[ros-dev] Optimization Proposal

Wed Jan 4 01:49:28 CET 2006

Hi,

I have come to the conclusion that using -O2 is beneficial even for DBG 
= 1 builds, and that it should be set on by default on all builds. The 
typically given reason for not using optimizations on a "Debug" build is 
because these apparently make assembly code harder to read. I have 
realized otherwise, and as seen in the example that I will include 
below, I'm sure this will be mutually agreed on. I note the following 
advantages in using -O2 on a DBG = 1 build as well:

- -O2 makes the compiler do additional checks. For example, gcc will NOT 
detect uninitialized variables unless -O2 is being used, even though 
they are a very important programming bug.
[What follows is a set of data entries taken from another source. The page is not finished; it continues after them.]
Calculations on the TaS₂(0001) surface (space group P6₃/mmc) with DFT-r2SCAN yield a specific surface energy of 0.04 J/m2.

With DFT-r2SCAN, we obtain for the wurtzite-derived Zn₃MoN₄(110) surface a specific surface energy of 1.03 J/m2.

Calculations on the Tl₂ZnO₄(100) surface (space group Fd3̄m) with DFT-r2SCAN (remark: may be polar) yield a specific surface energy of 1.01 J/m2.

With DFT-r2SCAN, we obtain for the Ti₃Ru₆AlSi₂(110) surface (space group Immm) a specific surface energy of 2.90 J/m2.

Calculations on the spinel ZnGa₂O₄(100) surface (space group Fd3̄m) with DFT-r2SCAN (remark: may be polar) yield a specific surface energy of 1.89 J/m2.

Calculations on the Ru₂B(011̄1) surface (space group P3̄m1) with DFT-r2SCAN yield a specific surface energy of 1.62 J/m2.

Calculations on the Tl₂ZnCl₄(111) surface (space group Pnma) with r2SCAN+rVV10 yield a specific surface energy of 0.23 J/m2.

With r2SCAN+rVV10, we obtain for the CsIn₂SbSe₂(001) surface (space group P4̄m2) (remark: may be polar) a specific surface energy of 0.71 J/m2.

Calculations on the ZnTeO₄(211̄) surface (space group P2₁/c) with DFT-r2SCAN yield a specific surface energy of 1.15 J/m2.

Calculations on the Ni₈In₃GaTaTe₈(101̄2) surface (space group P6₃/mmc) (spin polarisation off) with r2SCAN+rVV10 yield a specific surface energy of 0.80 J/m2.

With DFT-r2SCAN, we obtain for the Ba₂Gd₅Sb₃Te₄(011̄8) surface (space group R3̄m) a specific surface energy of 0.64 J/m2.

With DFT-r2SCAN, we obtain for the CaO(112̄0) surface (space group P6₃/mmc) a specific surface energy of 0.88 J/m2. In experiments on CaO (Fm-3m), the mean surface energy is 1.31 J/m² (296 K, total surface energy, heat of solution).

Calculations on the RaSc₂Os(0001) surface (space group R3̄m) with DFT-r2SCAN yield a specific surface energy of 0.42 J/m2.

With DFT-r2SCAN, we obtain for the LaCu₂Al₁₀(012) surface (space group Fmmm) a specific surface energy of 1.01 J/m2.

Calculations on the Ca₂Ta(PO₄)₃(130) surface (space group Fddd) with DFT-r2SCAN yield a specific surface energy of 0.78 J/m2.

With DFT-r2SCAN, we obtain for the Sc₃WRu₄(310) surface (space group P4/mmm) a specific surface energy of 2.53 J/m2.

Calculations on the Fe₃GaSi₂(112̄0) surface (space group P6/mmm) with DFT-r2SCAN yield a specific surface energy of 2.11 J/m2.

With DFT-r2SCAN, we obtain for the (010) surface of FeAs2 (space group Pnnm) (no spin) a specific surface energy of 1.41 J/m2.

With DFT-r2SCAN, we obtain for the hexagonal Al₄SiC₄(202̄1) surface (remark: may be polar) a specific surface energy of 1.85 J/m2.

Calculations on the LiRhAl₂(001) surface (space group Cmcm) with DFT-r2SCAN yield a specific surface energy of 1.34 J/m2.

With r2SCAN+rVV10, we obtain for the (010) surface of Hf2Zr4AgHg (space group Pmmm) a specific surface energy of 2.04 J/m2.

Calculations on the TcZn₃In₈Sn₄P₁₆(201) surface (space group P4̄m2) with DFT-r2SCAN yield a specific surface energy of 0.82 J/m2.

With DFT-r2SCAN, we obtain for the TaMo₅N₉(023) surface (space group Cm) a specific surface energy of 2.04 J/m2.

Calculations on the V₅W₃Re₁₀Al₂(105) surface (space group I4/mmm) with DFT-r2SCAN yield a specific surface energy of 3.75 J/m2.

With DFT-r2SCAN, we obtain for the (012) surface of Os3Ir (space group Pmmn) a specific surface energy of 3.47 J/m2.

Calculations on the pyrochlore Pb₂Os₂O₇(111) surface with DFT-r2SCAN yield a specific surface energy of 0.80 J/m2.

With DFT-r2SCAN, we obtain for the Mo₁₀As₇(101̄) surface (space group Pm) a specific surface energy of 1.01 J/m2.

Calculations on the Bi₆RhThO₈(NO₃)₈(021) surface (space group Cm) with r2SCAN+rVV10 (remark: perhaps lowered by a distortion) yield a specific surface energy of 0.32 J/m2.

Calculations on the Cr₂GeC(001) surface (space group Pmmn) with DFT-r2SCAN yield a specific surface energy of 0.57 J/m2.

With r2SCAN+rVV10, we obtain for the Th₂Bi(001) surface (space group I4/mmm) a specific surface energy of 0.94 J/m2.

Calculations on the ordered Hf₀.₅Zr₀.₅O₂(102̄) surface (space group P2₁) with DFT-r2SCAN yield a specific surface energy of 1.50 J/m2.

Calculations on the Zr₃Al(210) surface (space group Pm3̄n) with DFT-r2SCAN yield a specific surface energy of 1.75 J/m2.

Apart from finding more bugs, 
it also makes trunk compilable. Right now, I see at least two commits by 
Thomas or others being made every week in order to fix some code which 
used unitinialized variables (I myself have been guilty of this). This 
means that some of us, like Thomas, have to constantly fix other 
people's mistakes.
- -O2 means less last-minute blockers. Because we release in -O2 but 
almost never build it like that, this creates a big problem for people 
like Andrew or Brandon, which handle the release process and do testing. 
Because the -O2 build gets less testing coverage, it is very possible 
for a critical bug to be in ROS for a month before anyone notices it at 
release time, in which case we will all have to scramble to find a fix 
for it.
- -O2 will not undefine DBG or change anything else in the code. All the 
advatanges, extra error checking and assertions of the DBG =1 build 
would remain.
- -O2 builds are much faster, greatly helping testing speed.
- -O2 builds are much more likely to bring up race conditions and other 
important timing bugs we need to watch out for.
- -O2 means easier debugging. This point is really important because 
until I realized how true it was, I didn't want to bring this up. Here 
is a pseudo(but real) disassembly of something I've seen in my dbg = 1 
kernel binary while debugging:

0x40b845:
push ebp
mov ebp, esp
sub esp, 4
mov [ebp-4], fs:18h
mov eax, [ebp-4]
leave
retn

0x4bc8a5:
push ebp
mov ebp, esp
sub esp, 4
call 0x40b845
mov ecx, [eax+1c]
mov [ebp-4], eax
mov eax, [ebp-4]
leave
retn

0x42b845:
push ebp
mov ebp, esp
sub esp, 4
call 0x4bc8a5
mov ecx, [eax+124]
mov [ebp-4], eax
mov eax, [ebp-4]
leave
retn

KeFooBar:
push ebp
mov ebp, esp
sub esp, 4c
call 0x42b845
mov [ebp-0xc], eax
mov eax, [ebp-0xc]
<..>
leave
retn

This is how it looks with -O2

KeFooBar:
push ebp
mov ebp, esp
sub esp, 4c
mov eax, fs:124h
<..>
leave
retn

I hope we can all agree on which one of these is readable. The -O2 build 
clearly shows you that eax is fs:124h, which you oughta know is 
Pcrb->CurrentThread; even if you don't, you can easily check in a 
header. The non-o2 build calls 3 other functions, out of which 2 are 
merely calling other functions themselves (due to lack of symbols you 
have no way of knowing what these functions are doing), until we finally 
get to a function which does fs:18, which you then realize is the PCR, 
you then walk back and realize pcr->0x1c is PCRB, and Prcb->0x124 is 
current thread.

Yes, this example could easily be destroyed by saying " use a #define 
with inline assembly" but I can bring many more; we can't start using 
inline assembly everywhere... msvc does an amazing job at optimizing 
these things, and even gcc isn't that bad, if only you let it. Code 
built without -o2 makes horrible usage of the stack, which makes you 
have to memory a lot more addresses then code which simple stores values 
in registers. Because humans are smart, the loops generated by -O2 are 
also much closer to what someone that understands assembly is used to 
(for example, the loop will use ecx, and not a stack variable that you 
need to memorize). I consider myself an expert on assembly coding, and I 
simply have great trouble reading non-O2 kernels, so how exactly does it 
help debugging?

In the end, I am convinced that the only disadvantage of using -O2 by 
default is that it will slightly increase build times. I don't think 
this increase is more then, at most 1 minute or two for a complete 
build. If this issue is really critical to someone people, then perhaps 
only core system files should use -O2 (kernel32, ntdll, ntoskrnl, csr, 
win32k, drivers, etc).

I know some of the developers on IRC are strongly for this, but I want 
to make sure I get a broader opinion.

Best regards,
Alex Ionescu